Rather than remove these symbols it would probably maximize their value, if with each passing decade, we were to place an additional plaque upon them, explaining that period perceived their esteem, or lack of it, for them - that would give some sense of history in action.
But for those of you who are honestly considering this matter, you should be aware that those iconoclasts who're engaged in the physical act of attacking objects of our nations history, they are not engaging in any form of honest actions or intentions. Consider, for instance, what it is that they are attacking - these are representations and symbols of our history, of our past (?) ideas and actions, in the effort to eliminate them.

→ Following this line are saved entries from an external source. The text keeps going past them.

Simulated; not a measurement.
{"formula": "Ba3In8Bi3", "space_group": "Immm", "property": "plasma frequency and Fermi velocity", "method": {"name": "r²SCAN+rVV10", "program": "The DFT code and BoltzTraP2 26.3.1", "known_error": "In our tests on 28 metals, its plasma frequencies missed the measured ones by 13% in the median and were mostly too high, most of all in the magnets Fe and FeSn, at 1.7 and 2.6 times the measured."}, "notes": ["BoltzTraP2 interpolated the bands from 1491 irreducible k-points. The sums over the Fermi surface are at 300 K, without spin–orbit coupling. The plasma frequency is Drude's, unscreened. All electrons are taken to have one mean free path λ, which isn't calculated. Correlations that make electrons heavier are left out."], "values": {"plasma_frequency_eV": 3.39, "rms_fermi_velocity_1e5_m_per_s": 6.12, "resistivity_times_mean_free_path_1e-16_ohm_m2": 28.0, "lowest_plasma_frequency_eV": 2.25, "highest_plasma_frequency_eV": 3.99, "resistivity_times_mean_free_path_along_best_axis_1e-16_ohm_m2": 21.8, "resistivity_times_mean_free_path_along_worst_axis_1e-16_ohm_m2": 52.6}, "structure": {"cell": {"a": 4.995, "b": 11.502, "c": 15.186}, "sites": [["Ba", "2a", 0, 0, 0], ["Ba", "4i", 0, 0, 0.327], ["In", "8l", 0, 0.2645, 0.1495], ["In", "8l", 0, 0.3753, 0.3273], ["Bi", "2d", 0.5, 0, 0.5], ["Bi", "4h", 0, 0.2339, 0.5]], "relaxed_in": "r²SCAN+rVV10", "starting_structure": "a calculated one from the Alexandria database"}, "ground_state": {"method": "r²SCAN+rVV10", "program": "dft", "energy_above_hull_meV_per_atom": 70, "magnetic_order": "none"}, "notes_on_the_results": {"notes": ["The plasma frequency is 3.99 eV along c, 3.69 along a and 2.25 along b, with a root mean square of 3.39. On their own k-mesh, these sums have 0.37 states per eV and atom at the Fermi level.", "The resistivity times λ is 21.8 × 10⁻¹⁶ Ω m² along c, 23.7 along a and 52.6 along b, with a harmonic mean of 28.0."]}, "run_times": {"this_property": ["r²SCAN+rVV10 single point with band energies, 9 runs (14 atoms, 135 k-points): from 16 s (bands at 37 k-points) to 91 s (bands at 1,491 k-points) on 16 vCPUs (AMD EPYC), summing to 6.6 min.", "BoltzTraP2, band interpolation and Boltzmann transport, 5 runs (14 atoms, 6 bands): from 2 s (37 irreducible k-points) to 11 s (1,491 irreducible k-points) on 4 vCPUs (AMD EPYC), summing to 23 s.", "Together these used 1.8 vCPU-hours."]}}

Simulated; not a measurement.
{"formula": "CsCl", "space_group": "Pm-3m", "property": "the optical frequencies, with the atoms that move in each", "method": {"name": "lattice dynamics at Γ, starting from the crystal as relaxed in BLYP", "program": "our DFT code", "run_in": "BLYP", "as_run": ["Our DFT code calculated the vibrations at Γ by perturbation theory in BLYP, for the relaxed crystal."], "in_general": "The harmonic frequencies at the zone centre of the primitive cell are calculated in the ground state's own method and magnetic order, for a metal or an insulator. They leave out the longitudinal shift, anharmonicity and the rest of the zone, so they can't show that a crystal is stable. Against 15 or more crystals' measurements, r²SCAN's and HSE06's highest frequency was typically 2 or 3% off, more if soft. Our DFT code gives the force constants, or VASP the forces on displaced atoms, from which our own scripts take them. The scripts impose the crystal's symmetry and the acoustic sum rule, and find the modes."}, "notes": ["Our DFT code calculated the vibrations at Γ by perturbation theory in BLYP, for the relaxed crystal."], "structure": {"cell": {"a": 4.316}, "sites": [["Cs", "1a", 0, 0, 0], ["Cl", "1b", 0.5, 0.5, 0.5]], "relaxed_in": "BLYP", "starting_structure": "a measured one from the Crystallography Open Database"}, "values": {"lowest_optical_vibration_at_Γ_in_cm⁻¹": 61, "highest_vibration_at_Γ_without_the_longitudinal_shift_in_cm⁻¹": 61}, "notes_on_the_results": {"notes": ["Optical vibrations at Γ in cm⁻¹: 61 (×3). Its kinetic energy is 79% Cl and 21% Cs. In a polar crystal these are the transverse frequencies.", "Each element's frequency in cm⁻¹, if one of its atoms moved in every primitive cell, all in step, with the other atoms held, as a root mean square over sites and directions: Cs 28 and Cl 54. The root mean square of all the frequencies at Γ, with the three acoustic ones as zero, is 43 cm⁻¹."]}, "run_times": {"this_calculation": ["Our DFT code, BLYP DFPT Γ-point phonons with their ground state (2 atoms, 108 k-points): 7 s on 4 vCPUs (Intel Xeon)."]}}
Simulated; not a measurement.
{"formula": "Ba3CoO5", "space_group": "I4/mcm", "property": "band gap", "method": {"name": "HSE06, without phonons or spin–orbit coupling", "program": "dft", "known_error": "In our tests on 44 magnetic insulators of 3d metals, HSE06 missed the measured gap, mostly an edge of absorption, by 0.7 eV on average, and was usually too wide."}, "notes": ["Whether the gap is direct is judged in the zone of the magnetic cell, which is twice as large as the crystal's primitive cell and folds its bands.", "The remaining notes are on the crystal's structure and ground state.", "r²SCAN+U can choose the wrong magnetic order, or give one to a crystal that really has none."], "values": {"band_gap_eV": 2.07, "gap_type": "direct", "least_direct_gap_eV": 2.07, "sizes_of_the_largest_moments_within_atomic_spheres_μB": {"Co": 3.05, "O": 0.38}}, "structure": {"cell": {"a": 7.282, "c": 11.655}, "sites": [["Ba", "4a", 0, 0, 0.25], ["Ba", "8h", 0.1763, 0.6763, 0], ["Co", "4b", 0, 0.5, 0.25], ["O", "4c", 0, 0, 0], ["O", "16l", 0.1382, 0.6382, 0.3434]], "relaxed_in": "r²SCAN+U (U = 2.3 eV on Co)", "starting_structure": "a calculated one from the Materials Project"}, "ground_state": {"method": "r²SCAN+U", "program": "dft", "energy_above_hull_meV_per_atom": 0, "band_gap_eV": 0.98, "magnetic_order": "antiferromagnetic"}, "run_times": {"this_property": ["HSE06 single point with band energies (36 atoms, 18 k-points, bands at 4 k-points, spin-polarised): 49 s on 32 vCPUs (AMD EPYC)."]}}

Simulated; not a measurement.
{"formula": "AgBiAuTe3", "space_group": "P2_1/m", "property": "Bader charges", "method": {"name": "r²SCAN+rVV10, with Bader's analysis of the density", "program": "our DFT code", "known_error": "In our tests on over 100 crystals, our DFT code's and VASP's mean charges of an element differed by 0.01 e in the median, and by about 0.3 e at most, in perchlorates, where our DFT code's match a calculation with all the electrons."}, "notes": ["Sites are numbered by element in the order of the structure's list, and are given only where an element's atoms differ by 0.05 e or more.", "A Bader charge is not an oxidation state: in a salt it's usually smaller, and in an alloy it also counts how the atoms share the space.", "Our own script averages the atoms' charges, and gives any maximum of the density on a bond between two like atoms of a non-metal or metalloid to those atoms.", "Electrons between the atoms, as in an electride, count as an atom's unless the density has a maximum there.", "The values leave out spin–orbit coupling."], "structure": {"cell": {"a": 8.485, "b": 4.387, "c": 9.319, "beta": 98.15}, "sites": [["Ag", "2e", 0.1493, 0.25, 0.1558], ["Bi", "2e", 0.6559, 0.25, 0.1807], ["Au", "2e", 0.5978, 0.25, 0.5069], ["Te", "2e", 0.0906, 0.25, 0.8495], ["Te", "2e", 0.2193, 0.25, 0.462], ["Te", "2e", 0.6143, 0.25, 0.8585]], "relaxed_in": "r²SCAN+rVV10", "starting_structure": "a calculated one from the Alexandria database"}, "values": {"mean_charges_e": {"Ag": 0.19, "Bi": 0.72, "Au": -0.24, "Te": -0.22}, "charges_of_unlike_sites_e": {"Te1": -0.36, "Te2": 0.05, "Te3": -0.36}, "mean_basin_volumes_Å3": {"Ag": 20.1, "Bi": 26.8, "Au": 23.2, "Te": 33.9}}, "ground_state": {"method": "r²SCAN+rVV10", "program": "our DFT code", "energy_above_hull_meV_per_atom": 70, "magnetic_order": "none"}, "run_times": {"this_property": ["Our DFT code, r²SCAN+rVV10 single point with Bader charges (12 atoms, 252 k-points): 26 s on 16 vCPUs (Intel Xeon)."]}}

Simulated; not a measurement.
{"formula": "InSb2Se4Br", "space_group": "C2/m", "property": "band gap", "method": {"name": "HSE06, without phonons or spin–orbit coupling, but for the values that name the coupling", "program": "dft", "known_error": "In our tests on 150 semiconductors to which it gave 1 to 4 eV, HSE06 missed the measured gap by 0.3 eV on average, and was up to about 1 eV too narrow in ionic ones."}, "notes": ["HSE06's band edges were sought on its k-mesh, at points where the ground state's bands lie at or near their edges, and where its own levels pointed to a narrower gap. So a place that symmetry doesn't fix is usually taken from those bands, and is only rough.", "The change that spin–orbit coupling makes to the gap is from HSE06 made self-consistent with it.", "In our tests on 16 gaps under 4 eV, HSE06 with the coupling was 0.2 eV narrower than measured on average, and it can be 1 eV narrower in an ionic crystal.", "Coordinates of k are in the reciprocal axes of the conventional cell."], "values": {"band_gap_eV": 1.6, "gap_type": "indirect", "valence_top_at": "near k = (0.52, 0, 0.04)", "conduction_bottom_at": "near k = (0.5, 0, −0.5)", "least_direct_gap_eV": 1.69, "least_direct_gap_at": "near k = (0.52, 0, 0.04)", "band_gap_with_spin_orbit_eV": 1.53, "least_direct_gap_with_spin_orbit_eV": 1.61}, "measured": ["Measured: band gap 1.35 eV (UV-vis diffuse reflectance)."], "structure": {"cell": {"a": 20.929, "b": 4.005, "c": 12.056, "beta": 118.65}, "sites": [["In", "4i", 0.1636, 0, 0.4394], ["Sb", "4i", 0.2038, 0, 0.0933], ["Sb", "4i", 0.4523, 0, 0.2222], ["Se", "4i", 0.0381, 0, 0.2162], ["Se", "4i", 0.1798, 0, 0.8594], ["Se", "4i", 0.2877, 0, 0.6556], ["Se", "4i", 0.4015, 0, 0.9768], ["Br", "4i", 0.395, 0, 0.4669]], "relaxed_in": "r²SCAN+rVV10", "starting_structure": "a measured one from the Crystallography Open Database"}, "ground_state": {"method": "r²SCAN+rVV10", "program": "dft", "energy_above_hull_meV_per_atom": 0, "band_gap_eV": 1.27, "band_gap_with_spin_orbit_eV": 1.21, "magnetic_order": "none"}, "notes_on_the_results": {"notes": ["At their nearest, the two edges' k-points lie 0.27 Å⁻¹ apart."]}, "run_times": {"this_property": ["HSE06 single point with band energies (16 atoms, 48 k-points, bands at 6 k-points): 34 s on 32 vCPUs (AMD EPYC).", "HSE06 single point with band energies (16 atoms, 12 k-points, bands at 3 k-points): 27 s on 16 vCPUs (AMD EPYC).", "HSE06+SOC single point with band energies (16 atoms, 12 k-points, bands at 3 k-points): 3.0 min on 32 vCPUs (AMD EPYC).", "Together these used 2.0 vCPU-hours."]}}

Would you want them to follow those same means, in our public libraries? And if you say, "Well, these aren't books, they're just statues, plaques, names on parks and street signs", ask yourself if you think that there's a difference between a mob assembling and kicking over a park bench, or assembling to kick over a statue? And if so, why would attacking a thing, be different from attacking a symbol?
If you do agree that there's a difference, then you should be aware that historically, iconoclasts (a person who attacks cherished beliefs or institutions) such as these, only begin with attacking objects and symbols, but they have no intention of stopping there... that's just a way of edging up public's weariness and acceptance of their violent means, which will soon be directed towards attacking institutions, public spaces and beliefs (and is already moving in that direction), individual people, and then entire peoples.
If you pay attention to what people have done throughout history, rather than simply attempting to topple historical objects, you'll discover that once beasts such as this are allowed to feed, they do not stop. My friend Patch has some points on that matter, worth your while to consider.
BTW, if you didn't acknowledge that there's a difference between kicking over a park bench, and a statue, then I acknowledge your superior ideological ability to resist reality, and I caution you to consider that eventually the Nazis' you are encouraging people to punch, will be discovered to be you - and with that, I invite you to move along.